━━━ Document text

In general, If $P_{n}$ is the nth polynomial in the sequence, then

$P_{0}(x)=1, \;\ P'_{n}(x)=P_{n-1}(x)$

The resulting polynomials are our Bernoulli polys, as stated before.

Now, it is evident that $B_{n}$ is a polynomial of degree n with rational coefficients.

But, what you want is a proof of the recursive formula, am I right?.

Here goes:

We have already shown that $B_{n}(0)=B_{n}(1)$ whenever

$n\geq 2$ , and thus both sides agree when x=0. To see they agree everywhere if just suffices to show that they have the same derivative.

Since by the induction hypothesis,

$D\left[B_{n+1}(x+1)-B_{n+1}(x)\right]=B_{n+1}(x+1)-B_{n+1}(x)=D\left[\frac{x^{n+1}}{(n+1)!}\right]$

Corollary:

The sum of the nth powers of the first N-1 positive integers is given by:

$1^{n}+2^{n}+3^{n}+....+(N-1)^{n}=n!\left[B_{n+1}(N)-B_{n+1}(0)\right]=n!\int_{0}^{N}B_{n}(x)dx$

Proof

The first formula is an almost immediate consequence of

$B_{n+1}(x+1)-B_{n+1}(x)=\frac{x^{n}}{n!}$

Simply take $x=0,1,2,....,N-1$ and then add the resulting equations. We then get:

$1^{n}+2^{n}+....+(N-1)^{n}=n!\sum_{x=0}^{N-1}\left[B_{n+1}(x+1)-B_{n+1}(x)\right]=n!\left[B_{n+1}(N)-B_{n+1}(0)\right]$

The second formula follows from the first(by the fundamental theorem of calculus)since $B'_{n+1}=B_{n}$

Bernoulli's formula can also be written symbolically as:

$1^{n}+2^{n}+...+(N-1)^{n}=\frac{1}{n+1}\left[(N+B)^{n+1}-B^{n+1}\right]$ ...........[3]

Here, the term $(N+B)^{n+1}$ is to be expanded by means of the binomial theorem, and each power of $B_{i}$ is to be replaced by the corresponding Bernoulli number $B_{i}$ .

━━━━━━

** Work instruction **
Decide whether each statement agrees with the text on Bernoulli polynomials, answering yes or no and quoting the exact words that settle it.
1. The coefficients of $B_{n}$ are rational.
2. In the corollary, the second formula is obtained from the first by means of the binomial theorem.
3. In Bernoulli's symbolic formula, each power of $B_{i}$ is to be replaced by a Bernoulli number.

━━━ Record extracts

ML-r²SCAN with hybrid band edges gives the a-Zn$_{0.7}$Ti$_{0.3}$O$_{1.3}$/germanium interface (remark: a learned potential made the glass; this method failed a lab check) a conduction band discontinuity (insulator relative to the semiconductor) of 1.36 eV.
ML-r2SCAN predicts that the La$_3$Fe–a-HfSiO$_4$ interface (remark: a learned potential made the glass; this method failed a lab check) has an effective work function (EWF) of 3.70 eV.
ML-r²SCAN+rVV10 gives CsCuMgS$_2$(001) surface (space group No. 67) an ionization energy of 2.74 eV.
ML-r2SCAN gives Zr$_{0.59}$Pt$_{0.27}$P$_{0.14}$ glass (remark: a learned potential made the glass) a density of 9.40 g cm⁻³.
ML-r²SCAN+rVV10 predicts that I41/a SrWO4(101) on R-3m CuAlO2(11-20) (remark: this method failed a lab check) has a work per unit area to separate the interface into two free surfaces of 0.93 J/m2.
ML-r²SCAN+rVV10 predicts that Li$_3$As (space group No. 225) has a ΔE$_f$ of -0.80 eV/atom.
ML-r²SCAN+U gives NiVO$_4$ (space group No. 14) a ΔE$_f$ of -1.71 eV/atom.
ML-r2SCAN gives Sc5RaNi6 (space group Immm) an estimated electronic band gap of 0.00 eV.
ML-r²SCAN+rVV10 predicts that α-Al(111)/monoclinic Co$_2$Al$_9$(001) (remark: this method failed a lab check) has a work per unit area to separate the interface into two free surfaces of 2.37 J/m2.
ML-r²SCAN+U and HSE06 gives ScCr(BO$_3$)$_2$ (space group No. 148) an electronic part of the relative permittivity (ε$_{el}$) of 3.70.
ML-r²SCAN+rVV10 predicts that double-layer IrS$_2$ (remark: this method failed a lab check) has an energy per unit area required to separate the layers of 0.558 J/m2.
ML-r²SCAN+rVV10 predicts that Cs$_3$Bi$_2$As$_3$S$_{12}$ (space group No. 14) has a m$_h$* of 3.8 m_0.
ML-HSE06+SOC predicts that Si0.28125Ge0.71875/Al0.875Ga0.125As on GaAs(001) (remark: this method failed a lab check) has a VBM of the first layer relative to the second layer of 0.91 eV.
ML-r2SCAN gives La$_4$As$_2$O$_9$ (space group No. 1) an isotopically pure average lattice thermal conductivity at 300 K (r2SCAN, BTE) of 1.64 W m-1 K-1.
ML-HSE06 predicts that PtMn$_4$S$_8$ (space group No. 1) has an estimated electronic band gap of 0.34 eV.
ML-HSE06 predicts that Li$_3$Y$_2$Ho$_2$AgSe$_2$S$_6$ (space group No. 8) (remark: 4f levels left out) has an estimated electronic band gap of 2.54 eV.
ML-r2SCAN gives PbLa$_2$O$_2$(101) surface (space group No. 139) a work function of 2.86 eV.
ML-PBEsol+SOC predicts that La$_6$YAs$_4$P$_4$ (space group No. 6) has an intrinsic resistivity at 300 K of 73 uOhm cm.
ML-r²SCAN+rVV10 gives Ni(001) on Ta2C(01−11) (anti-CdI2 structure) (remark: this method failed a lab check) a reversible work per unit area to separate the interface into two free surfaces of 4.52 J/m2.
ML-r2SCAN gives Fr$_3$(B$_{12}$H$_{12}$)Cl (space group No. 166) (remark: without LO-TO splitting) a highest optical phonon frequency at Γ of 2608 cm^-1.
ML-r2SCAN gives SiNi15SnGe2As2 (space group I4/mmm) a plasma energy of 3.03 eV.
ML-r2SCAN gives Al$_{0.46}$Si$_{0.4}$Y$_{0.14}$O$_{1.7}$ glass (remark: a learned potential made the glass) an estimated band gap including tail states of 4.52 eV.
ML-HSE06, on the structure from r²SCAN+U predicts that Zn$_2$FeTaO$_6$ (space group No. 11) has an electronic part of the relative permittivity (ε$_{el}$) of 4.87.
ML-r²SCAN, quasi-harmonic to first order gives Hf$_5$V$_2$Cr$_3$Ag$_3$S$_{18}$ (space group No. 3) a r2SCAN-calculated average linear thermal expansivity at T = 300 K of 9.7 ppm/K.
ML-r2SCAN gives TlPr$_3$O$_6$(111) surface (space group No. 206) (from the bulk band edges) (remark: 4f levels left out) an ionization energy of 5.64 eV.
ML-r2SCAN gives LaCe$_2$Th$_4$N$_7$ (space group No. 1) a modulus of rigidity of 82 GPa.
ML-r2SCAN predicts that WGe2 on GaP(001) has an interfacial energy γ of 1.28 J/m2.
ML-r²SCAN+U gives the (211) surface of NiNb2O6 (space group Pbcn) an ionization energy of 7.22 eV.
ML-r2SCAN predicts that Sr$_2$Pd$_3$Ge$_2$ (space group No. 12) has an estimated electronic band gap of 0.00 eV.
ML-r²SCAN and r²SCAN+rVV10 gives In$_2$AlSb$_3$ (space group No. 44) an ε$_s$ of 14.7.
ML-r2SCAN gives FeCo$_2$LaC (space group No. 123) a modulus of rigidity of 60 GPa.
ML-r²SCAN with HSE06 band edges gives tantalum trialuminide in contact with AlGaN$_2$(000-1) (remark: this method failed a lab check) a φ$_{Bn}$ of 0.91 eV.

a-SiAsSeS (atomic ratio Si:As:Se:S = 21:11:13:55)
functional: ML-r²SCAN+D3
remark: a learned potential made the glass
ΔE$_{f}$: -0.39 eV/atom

━━━━━━

** Result for this task **
1. Yes: "a polynomial of degree n with rational coefficients".
2. No: "The second formula follows from the first(by the fundamental theorem of calculus)".
3. Yes: "each power of $B_{i}$ is to be replaced by the corresponding Bernoulli number $B_{i}$".